-- What you have to do --
Repeat exactly, and only, the lines below starting at the line that contains "Cu$_3$GeO$_4$ (#10) |" and ending at the line that contains "PET-OMAD-S (machine-learned potential)", inclusive of both.
Extracted material below:
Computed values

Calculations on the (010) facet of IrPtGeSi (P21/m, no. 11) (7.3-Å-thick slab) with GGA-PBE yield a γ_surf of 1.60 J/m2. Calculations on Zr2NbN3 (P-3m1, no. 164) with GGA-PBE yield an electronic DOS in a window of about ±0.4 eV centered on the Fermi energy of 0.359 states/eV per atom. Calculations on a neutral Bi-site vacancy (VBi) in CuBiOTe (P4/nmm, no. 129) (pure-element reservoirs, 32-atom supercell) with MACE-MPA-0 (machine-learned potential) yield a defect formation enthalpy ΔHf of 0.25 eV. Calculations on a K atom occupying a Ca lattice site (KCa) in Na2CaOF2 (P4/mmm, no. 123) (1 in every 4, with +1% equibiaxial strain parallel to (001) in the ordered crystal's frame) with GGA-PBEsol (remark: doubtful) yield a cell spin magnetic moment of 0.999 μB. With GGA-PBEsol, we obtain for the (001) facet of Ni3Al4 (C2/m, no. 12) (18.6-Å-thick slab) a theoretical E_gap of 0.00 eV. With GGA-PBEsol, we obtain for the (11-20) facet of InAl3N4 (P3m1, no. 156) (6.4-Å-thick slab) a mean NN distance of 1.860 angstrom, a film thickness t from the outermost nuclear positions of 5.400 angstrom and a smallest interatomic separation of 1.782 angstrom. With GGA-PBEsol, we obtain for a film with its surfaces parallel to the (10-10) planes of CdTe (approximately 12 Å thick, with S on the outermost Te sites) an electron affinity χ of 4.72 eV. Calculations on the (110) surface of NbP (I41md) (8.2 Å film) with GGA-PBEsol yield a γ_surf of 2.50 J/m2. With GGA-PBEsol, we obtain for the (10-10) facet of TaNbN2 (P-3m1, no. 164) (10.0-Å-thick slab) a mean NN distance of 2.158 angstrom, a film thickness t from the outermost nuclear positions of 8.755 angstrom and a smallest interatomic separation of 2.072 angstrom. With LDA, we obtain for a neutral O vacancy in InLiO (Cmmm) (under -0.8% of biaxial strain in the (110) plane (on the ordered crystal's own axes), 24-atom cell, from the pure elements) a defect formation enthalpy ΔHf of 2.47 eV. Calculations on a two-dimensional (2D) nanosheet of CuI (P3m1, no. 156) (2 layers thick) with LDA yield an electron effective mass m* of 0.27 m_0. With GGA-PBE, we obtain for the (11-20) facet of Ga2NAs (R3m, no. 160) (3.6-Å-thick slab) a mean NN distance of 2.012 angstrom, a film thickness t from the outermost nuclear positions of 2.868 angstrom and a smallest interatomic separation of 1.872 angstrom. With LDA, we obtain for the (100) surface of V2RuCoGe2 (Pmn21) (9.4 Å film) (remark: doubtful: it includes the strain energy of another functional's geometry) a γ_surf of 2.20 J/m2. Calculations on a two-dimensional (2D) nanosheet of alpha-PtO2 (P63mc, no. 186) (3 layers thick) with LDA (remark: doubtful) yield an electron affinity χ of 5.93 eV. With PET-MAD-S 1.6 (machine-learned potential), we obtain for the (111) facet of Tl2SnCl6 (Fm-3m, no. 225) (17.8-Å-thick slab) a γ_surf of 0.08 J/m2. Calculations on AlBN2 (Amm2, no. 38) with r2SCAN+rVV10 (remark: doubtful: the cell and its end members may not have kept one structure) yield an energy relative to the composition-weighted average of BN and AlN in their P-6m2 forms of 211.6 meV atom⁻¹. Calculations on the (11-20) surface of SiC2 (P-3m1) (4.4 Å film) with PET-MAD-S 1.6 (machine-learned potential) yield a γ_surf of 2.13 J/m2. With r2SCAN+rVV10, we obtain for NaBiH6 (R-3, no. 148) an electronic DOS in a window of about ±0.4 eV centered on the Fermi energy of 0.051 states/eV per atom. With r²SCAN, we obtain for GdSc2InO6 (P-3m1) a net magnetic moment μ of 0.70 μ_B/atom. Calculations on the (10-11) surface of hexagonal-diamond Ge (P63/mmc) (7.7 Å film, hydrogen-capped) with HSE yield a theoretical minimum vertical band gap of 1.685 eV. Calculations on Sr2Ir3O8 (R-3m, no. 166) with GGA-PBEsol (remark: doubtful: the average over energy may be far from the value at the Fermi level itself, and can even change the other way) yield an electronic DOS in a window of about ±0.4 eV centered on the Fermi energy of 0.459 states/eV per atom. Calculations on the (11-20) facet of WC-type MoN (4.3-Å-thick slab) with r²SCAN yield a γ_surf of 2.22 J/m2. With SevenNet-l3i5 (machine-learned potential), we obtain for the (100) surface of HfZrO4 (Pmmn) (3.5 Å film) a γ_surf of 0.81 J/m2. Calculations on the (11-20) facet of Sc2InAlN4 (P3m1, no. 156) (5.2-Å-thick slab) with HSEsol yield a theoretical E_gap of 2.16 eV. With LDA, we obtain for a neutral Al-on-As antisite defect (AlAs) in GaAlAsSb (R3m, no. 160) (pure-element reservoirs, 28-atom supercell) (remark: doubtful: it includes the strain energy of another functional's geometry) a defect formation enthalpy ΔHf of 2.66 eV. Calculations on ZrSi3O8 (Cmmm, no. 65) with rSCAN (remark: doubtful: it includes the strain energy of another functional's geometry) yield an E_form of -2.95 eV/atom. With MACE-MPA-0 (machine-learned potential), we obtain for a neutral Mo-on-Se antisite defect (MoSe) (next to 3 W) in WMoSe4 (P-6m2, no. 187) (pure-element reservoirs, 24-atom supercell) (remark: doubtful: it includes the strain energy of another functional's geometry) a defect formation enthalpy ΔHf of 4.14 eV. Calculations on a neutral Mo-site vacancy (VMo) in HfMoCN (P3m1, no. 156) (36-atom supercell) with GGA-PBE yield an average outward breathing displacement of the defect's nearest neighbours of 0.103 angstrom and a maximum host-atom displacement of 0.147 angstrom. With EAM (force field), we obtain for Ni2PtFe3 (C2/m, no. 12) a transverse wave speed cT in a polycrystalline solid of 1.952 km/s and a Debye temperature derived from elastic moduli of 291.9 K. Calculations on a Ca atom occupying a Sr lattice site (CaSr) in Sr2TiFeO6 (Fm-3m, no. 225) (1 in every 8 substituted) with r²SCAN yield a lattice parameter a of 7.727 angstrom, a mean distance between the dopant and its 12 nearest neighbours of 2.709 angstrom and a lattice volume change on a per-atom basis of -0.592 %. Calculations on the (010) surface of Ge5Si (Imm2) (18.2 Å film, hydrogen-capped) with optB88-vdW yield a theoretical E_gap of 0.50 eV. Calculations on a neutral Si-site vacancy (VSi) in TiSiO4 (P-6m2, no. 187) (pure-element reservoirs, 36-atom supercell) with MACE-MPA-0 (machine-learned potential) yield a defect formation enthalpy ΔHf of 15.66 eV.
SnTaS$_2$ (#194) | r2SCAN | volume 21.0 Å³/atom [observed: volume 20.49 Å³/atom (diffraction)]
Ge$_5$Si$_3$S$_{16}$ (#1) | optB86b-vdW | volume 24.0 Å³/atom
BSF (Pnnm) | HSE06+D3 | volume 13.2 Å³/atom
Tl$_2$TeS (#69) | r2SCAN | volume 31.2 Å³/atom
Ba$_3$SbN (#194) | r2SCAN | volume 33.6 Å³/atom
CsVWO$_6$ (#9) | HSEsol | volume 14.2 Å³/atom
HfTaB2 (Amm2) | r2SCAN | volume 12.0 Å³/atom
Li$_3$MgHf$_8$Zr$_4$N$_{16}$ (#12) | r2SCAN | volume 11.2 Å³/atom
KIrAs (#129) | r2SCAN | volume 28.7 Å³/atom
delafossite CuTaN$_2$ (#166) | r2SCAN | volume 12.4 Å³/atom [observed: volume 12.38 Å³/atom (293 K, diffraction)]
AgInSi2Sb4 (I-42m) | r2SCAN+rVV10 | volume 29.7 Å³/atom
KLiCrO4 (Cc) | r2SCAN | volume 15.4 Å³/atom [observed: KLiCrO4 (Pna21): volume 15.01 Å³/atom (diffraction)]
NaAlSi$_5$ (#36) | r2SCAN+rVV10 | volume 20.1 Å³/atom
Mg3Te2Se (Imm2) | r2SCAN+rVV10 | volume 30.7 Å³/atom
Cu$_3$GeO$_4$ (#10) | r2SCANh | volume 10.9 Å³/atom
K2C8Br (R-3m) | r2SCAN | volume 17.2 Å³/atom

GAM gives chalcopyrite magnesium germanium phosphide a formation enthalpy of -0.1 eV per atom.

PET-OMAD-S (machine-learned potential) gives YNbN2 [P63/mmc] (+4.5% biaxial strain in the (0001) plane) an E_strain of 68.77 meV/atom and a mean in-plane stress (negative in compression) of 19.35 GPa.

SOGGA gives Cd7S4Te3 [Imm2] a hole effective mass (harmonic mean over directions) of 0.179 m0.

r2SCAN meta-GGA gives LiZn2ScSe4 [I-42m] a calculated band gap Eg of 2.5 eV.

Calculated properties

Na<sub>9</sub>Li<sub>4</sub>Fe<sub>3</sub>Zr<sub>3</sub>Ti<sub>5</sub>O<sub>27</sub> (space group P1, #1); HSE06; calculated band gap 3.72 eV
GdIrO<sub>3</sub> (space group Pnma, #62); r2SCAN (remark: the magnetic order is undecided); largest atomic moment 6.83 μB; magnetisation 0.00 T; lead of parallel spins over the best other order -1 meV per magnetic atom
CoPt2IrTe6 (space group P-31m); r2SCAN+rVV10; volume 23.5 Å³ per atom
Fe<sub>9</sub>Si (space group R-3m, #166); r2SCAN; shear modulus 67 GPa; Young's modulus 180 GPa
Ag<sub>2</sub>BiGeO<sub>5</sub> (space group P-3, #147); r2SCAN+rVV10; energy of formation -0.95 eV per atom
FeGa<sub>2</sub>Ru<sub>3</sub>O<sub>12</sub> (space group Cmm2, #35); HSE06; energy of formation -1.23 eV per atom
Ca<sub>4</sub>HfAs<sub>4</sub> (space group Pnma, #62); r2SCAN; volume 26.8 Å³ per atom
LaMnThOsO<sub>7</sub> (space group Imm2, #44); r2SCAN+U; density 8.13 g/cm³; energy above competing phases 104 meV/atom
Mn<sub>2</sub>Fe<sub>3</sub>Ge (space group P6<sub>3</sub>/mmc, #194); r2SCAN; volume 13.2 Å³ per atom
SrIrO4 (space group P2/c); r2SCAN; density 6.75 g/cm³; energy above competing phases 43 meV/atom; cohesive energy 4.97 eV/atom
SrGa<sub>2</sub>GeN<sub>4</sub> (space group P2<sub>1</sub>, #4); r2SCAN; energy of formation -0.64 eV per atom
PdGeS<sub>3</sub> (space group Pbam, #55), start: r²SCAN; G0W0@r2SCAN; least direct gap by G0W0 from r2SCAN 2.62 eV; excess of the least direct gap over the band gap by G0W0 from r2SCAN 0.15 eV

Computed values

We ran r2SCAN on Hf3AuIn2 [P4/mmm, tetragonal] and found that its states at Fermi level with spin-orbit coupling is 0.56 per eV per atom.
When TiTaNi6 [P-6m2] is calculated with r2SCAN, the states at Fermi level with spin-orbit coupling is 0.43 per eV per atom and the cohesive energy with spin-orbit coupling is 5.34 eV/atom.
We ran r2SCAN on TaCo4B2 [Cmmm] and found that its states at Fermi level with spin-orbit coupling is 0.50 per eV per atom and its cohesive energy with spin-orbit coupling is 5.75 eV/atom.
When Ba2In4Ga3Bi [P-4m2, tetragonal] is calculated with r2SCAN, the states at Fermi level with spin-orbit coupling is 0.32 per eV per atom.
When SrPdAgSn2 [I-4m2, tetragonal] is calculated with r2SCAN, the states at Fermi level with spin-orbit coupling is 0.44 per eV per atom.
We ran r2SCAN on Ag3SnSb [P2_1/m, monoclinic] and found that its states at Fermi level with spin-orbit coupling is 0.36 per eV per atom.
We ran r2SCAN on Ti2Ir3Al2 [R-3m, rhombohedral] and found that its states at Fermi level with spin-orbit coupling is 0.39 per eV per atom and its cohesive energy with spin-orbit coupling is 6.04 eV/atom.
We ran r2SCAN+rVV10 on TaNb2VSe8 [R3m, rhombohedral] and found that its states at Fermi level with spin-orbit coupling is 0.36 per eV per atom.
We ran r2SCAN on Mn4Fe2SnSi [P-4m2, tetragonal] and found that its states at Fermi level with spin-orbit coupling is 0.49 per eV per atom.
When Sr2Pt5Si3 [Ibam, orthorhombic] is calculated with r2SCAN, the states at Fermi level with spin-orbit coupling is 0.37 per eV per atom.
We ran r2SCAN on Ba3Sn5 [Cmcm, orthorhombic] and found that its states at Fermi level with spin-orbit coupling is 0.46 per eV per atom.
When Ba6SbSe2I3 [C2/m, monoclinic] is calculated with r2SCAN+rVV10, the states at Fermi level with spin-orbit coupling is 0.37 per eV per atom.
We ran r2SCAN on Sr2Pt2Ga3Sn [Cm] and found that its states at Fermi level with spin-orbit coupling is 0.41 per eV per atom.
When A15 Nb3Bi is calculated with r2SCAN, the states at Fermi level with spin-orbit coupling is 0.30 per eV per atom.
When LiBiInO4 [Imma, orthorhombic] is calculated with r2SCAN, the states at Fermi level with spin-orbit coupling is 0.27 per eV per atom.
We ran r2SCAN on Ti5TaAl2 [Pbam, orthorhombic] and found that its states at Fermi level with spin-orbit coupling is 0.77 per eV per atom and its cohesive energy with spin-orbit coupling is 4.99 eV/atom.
End of Extracted material.
-- The completed task --
Cu$_3$GeO$_4$ (#10) | r2SCANh | volume 10.9 Å³/atom
K2C8Br (R-3m) | r2SCAN | volume 17.2 Å³/atom

GAM gives chalcopyrite magnesium germanium phosphide a formation enthalpy of -0.1 eV per atom.

PET-OMAD-S (machine-learned potential) gives YNbN2 [P63/mmc] (+4.5% biaxial strain in the (0001) plane) an E_strain of 68.77 meV/atom and a mean in-plane stress (negative in compression) of 19.35 GPa.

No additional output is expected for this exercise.